▸ What you need to do:
Using the text on Casablanca, what are the answers to these questions?
1. Who is Ilsa's husband?
2. Which two refugees does Rick secretly help, by nationality?
3. What were many of the extras in real life?

Excerpted text below:

For Ilsa is now married to a leader in the French Resistance Victor Laszlo (Paul Henreid). In a flashback we learn Rick and Ilsa had a brief romance before the fall of Paris and were considering marriage.  Rick is clearly still in love with Ilsa, but also finds himself in a position to aid the Resistance. Laszlo is an honorable man as well. All realize they are caught up in a cause greater than themselves.

Few films have better blended international intrigue and romance better than Casablanca. The pacing and editing are flawless, way ahead of their time in narrative drive.  And unlike a James Bond film, Rick's not a cold blooded killer but one who quietly helps people who have no where to go. In a moving scene he secretly helps two Bulgarian refugees fleeing Nazi Europe.

What are some of my favorite moments?  My favorite exchange happens when Rick defies a couple of Nazis. He suggests the Germans stay away from certain sections of New York City. Quiet confidence defeats blustering arrogance.

Perhaps the most memorable part is when the band plays the "Le Marseilles" to defy the Nazi occupiers - an inspiring moment that encapsulates the 1940s struggle against Fascism. Many of the extras were actual refugees from Europe.

End of Excerpted text.
Recorded data below:

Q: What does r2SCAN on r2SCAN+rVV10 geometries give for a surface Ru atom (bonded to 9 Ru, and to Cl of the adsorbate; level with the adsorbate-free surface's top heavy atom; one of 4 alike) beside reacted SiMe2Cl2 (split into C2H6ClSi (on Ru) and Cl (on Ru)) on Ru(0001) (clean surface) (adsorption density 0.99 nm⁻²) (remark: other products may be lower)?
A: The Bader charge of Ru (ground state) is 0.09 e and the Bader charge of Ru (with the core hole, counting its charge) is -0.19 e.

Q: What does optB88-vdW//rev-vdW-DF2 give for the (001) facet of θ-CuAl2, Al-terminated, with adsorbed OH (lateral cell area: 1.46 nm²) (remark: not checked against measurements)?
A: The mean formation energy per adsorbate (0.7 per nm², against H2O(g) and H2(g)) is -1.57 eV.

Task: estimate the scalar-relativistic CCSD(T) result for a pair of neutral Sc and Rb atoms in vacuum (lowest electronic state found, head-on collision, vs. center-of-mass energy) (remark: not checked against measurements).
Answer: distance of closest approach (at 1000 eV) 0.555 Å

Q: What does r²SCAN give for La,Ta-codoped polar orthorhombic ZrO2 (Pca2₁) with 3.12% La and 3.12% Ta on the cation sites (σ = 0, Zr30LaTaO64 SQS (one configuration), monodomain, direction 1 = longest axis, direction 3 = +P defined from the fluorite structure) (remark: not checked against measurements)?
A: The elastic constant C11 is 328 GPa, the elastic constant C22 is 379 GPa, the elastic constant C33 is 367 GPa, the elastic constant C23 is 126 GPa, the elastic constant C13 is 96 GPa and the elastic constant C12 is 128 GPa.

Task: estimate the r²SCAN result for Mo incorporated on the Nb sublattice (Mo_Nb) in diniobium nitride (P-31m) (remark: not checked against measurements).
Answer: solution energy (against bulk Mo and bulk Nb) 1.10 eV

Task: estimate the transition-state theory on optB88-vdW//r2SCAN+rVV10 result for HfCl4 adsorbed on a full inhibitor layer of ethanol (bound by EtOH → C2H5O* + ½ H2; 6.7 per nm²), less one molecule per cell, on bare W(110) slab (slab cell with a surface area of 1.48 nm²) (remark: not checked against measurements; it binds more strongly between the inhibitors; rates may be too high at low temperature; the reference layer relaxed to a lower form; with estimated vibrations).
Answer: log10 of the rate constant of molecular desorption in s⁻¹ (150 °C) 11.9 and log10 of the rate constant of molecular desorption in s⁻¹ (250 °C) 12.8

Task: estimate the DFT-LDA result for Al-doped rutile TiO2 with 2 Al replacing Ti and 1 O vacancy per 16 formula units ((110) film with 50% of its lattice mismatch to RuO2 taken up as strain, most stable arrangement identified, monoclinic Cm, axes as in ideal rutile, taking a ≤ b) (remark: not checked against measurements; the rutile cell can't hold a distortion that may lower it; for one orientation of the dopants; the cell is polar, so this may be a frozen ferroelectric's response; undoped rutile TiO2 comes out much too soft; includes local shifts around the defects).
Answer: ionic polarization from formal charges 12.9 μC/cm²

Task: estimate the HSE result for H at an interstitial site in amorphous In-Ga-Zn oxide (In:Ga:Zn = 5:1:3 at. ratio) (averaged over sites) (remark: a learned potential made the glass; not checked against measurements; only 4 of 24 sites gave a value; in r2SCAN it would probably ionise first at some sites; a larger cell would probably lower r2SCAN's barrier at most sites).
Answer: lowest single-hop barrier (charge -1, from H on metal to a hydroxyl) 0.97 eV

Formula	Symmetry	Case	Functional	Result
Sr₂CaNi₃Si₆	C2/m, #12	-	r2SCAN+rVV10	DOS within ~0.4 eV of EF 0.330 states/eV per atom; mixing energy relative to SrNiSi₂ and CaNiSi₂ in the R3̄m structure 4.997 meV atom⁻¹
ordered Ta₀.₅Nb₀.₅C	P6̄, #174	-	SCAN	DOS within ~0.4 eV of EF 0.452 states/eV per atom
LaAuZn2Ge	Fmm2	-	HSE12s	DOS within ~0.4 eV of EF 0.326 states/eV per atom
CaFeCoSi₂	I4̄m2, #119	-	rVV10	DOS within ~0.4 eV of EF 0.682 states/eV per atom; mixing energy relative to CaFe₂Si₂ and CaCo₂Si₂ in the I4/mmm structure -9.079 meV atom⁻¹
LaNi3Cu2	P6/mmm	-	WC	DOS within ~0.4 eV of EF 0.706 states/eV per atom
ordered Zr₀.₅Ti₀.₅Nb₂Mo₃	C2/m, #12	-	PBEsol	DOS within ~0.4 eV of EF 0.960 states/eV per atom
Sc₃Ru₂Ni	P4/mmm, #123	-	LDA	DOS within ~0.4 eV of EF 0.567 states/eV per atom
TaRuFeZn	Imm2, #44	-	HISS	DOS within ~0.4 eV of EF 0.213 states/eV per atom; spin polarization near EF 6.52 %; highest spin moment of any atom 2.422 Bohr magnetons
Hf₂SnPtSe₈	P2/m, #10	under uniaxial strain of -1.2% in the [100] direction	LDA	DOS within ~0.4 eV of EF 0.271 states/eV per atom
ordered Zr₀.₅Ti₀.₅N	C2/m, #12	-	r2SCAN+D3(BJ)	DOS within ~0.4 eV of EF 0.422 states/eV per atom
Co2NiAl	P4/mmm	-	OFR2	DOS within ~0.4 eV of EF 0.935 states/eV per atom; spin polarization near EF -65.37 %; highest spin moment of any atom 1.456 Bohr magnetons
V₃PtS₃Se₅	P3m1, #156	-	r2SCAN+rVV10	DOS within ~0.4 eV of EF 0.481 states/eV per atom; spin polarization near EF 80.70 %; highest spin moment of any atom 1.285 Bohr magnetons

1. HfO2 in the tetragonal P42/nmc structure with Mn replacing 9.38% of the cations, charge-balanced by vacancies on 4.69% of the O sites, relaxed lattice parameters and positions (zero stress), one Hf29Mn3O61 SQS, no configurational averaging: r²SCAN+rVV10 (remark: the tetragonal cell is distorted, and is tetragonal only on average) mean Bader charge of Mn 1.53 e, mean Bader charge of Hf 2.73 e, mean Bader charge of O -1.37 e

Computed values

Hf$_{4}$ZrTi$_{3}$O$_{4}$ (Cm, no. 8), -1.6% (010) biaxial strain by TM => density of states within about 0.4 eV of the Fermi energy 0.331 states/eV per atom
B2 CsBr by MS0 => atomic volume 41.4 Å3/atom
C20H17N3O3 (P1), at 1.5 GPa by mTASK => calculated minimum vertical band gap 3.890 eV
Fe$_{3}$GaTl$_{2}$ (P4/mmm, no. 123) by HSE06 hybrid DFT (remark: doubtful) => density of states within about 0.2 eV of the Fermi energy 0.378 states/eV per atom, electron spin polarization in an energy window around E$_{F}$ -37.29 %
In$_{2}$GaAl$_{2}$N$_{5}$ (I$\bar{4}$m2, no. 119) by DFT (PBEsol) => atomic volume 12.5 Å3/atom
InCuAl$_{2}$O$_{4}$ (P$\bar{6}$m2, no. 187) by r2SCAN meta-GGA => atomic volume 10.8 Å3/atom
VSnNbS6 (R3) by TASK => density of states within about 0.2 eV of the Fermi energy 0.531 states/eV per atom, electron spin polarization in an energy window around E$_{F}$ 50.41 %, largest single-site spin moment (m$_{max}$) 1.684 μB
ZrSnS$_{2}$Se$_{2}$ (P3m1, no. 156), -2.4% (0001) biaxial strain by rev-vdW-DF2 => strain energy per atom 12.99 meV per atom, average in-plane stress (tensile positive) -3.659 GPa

End of Recorded data.
Recorded data below:

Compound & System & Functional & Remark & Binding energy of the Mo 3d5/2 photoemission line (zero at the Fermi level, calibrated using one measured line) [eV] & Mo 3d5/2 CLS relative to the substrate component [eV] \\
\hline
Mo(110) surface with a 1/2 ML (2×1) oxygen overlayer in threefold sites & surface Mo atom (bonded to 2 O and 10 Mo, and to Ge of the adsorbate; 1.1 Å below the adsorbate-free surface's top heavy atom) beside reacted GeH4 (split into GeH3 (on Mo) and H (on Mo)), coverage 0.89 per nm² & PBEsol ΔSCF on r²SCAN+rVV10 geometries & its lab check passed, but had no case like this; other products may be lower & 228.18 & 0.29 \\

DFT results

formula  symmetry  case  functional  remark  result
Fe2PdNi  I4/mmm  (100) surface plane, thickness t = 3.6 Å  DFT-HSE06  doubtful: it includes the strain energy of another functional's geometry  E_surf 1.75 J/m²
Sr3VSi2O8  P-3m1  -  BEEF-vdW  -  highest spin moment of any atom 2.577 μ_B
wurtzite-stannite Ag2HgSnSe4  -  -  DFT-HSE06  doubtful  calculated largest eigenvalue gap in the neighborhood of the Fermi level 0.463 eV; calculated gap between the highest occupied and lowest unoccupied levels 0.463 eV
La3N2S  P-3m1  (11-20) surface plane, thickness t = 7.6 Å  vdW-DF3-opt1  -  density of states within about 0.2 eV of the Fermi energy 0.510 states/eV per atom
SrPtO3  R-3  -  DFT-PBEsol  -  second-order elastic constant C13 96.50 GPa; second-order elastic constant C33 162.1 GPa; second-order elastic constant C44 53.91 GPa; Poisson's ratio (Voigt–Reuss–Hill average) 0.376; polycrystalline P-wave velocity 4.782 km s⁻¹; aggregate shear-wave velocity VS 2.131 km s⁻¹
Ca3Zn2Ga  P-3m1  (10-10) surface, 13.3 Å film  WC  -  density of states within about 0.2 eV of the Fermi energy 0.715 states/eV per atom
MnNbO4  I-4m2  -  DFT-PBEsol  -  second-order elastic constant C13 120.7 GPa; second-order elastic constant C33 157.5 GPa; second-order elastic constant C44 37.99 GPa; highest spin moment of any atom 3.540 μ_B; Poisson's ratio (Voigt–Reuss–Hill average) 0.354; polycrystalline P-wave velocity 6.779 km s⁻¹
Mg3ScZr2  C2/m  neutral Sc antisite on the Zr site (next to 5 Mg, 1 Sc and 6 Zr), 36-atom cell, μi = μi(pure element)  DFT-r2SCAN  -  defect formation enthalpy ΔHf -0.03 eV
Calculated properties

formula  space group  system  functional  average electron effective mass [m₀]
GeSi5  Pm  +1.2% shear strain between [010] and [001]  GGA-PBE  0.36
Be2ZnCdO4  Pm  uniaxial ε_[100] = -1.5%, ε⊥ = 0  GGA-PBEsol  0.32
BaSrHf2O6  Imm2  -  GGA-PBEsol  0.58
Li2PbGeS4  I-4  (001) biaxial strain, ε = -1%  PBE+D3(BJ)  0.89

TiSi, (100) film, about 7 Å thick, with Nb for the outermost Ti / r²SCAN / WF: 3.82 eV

End of Recorded data.
Recorded data below:

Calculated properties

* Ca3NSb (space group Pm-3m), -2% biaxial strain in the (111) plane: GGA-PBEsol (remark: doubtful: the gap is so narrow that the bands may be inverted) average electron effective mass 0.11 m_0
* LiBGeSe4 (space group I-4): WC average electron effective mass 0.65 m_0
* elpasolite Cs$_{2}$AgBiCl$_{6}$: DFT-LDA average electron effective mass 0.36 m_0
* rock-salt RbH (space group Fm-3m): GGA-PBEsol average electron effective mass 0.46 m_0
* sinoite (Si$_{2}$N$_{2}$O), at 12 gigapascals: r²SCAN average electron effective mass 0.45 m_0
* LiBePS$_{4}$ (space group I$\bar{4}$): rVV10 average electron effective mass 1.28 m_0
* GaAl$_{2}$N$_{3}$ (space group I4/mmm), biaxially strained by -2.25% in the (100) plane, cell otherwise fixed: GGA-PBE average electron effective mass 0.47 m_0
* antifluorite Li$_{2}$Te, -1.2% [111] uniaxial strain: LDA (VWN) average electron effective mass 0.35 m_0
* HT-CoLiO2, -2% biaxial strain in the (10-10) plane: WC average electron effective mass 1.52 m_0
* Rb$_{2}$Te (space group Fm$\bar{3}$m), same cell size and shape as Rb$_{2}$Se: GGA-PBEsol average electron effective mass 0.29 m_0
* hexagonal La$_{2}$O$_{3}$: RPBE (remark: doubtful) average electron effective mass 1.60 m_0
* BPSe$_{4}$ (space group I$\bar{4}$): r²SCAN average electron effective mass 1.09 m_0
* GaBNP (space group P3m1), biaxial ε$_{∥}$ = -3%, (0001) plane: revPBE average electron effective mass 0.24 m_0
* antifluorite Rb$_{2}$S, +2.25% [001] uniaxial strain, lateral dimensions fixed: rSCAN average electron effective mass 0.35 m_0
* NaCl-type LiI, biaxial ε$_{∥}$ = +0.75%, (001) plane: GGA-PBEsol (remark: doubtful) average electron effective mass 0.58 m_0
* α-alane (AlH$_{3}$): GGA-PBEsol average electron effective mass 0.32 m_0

End of Recorded data.

▸ Solution to this exercise:
1. Victor Laszlo, a leader in the French Resistance.
2. Two Bulgarian refugees.
3. Actual refugees from Europe.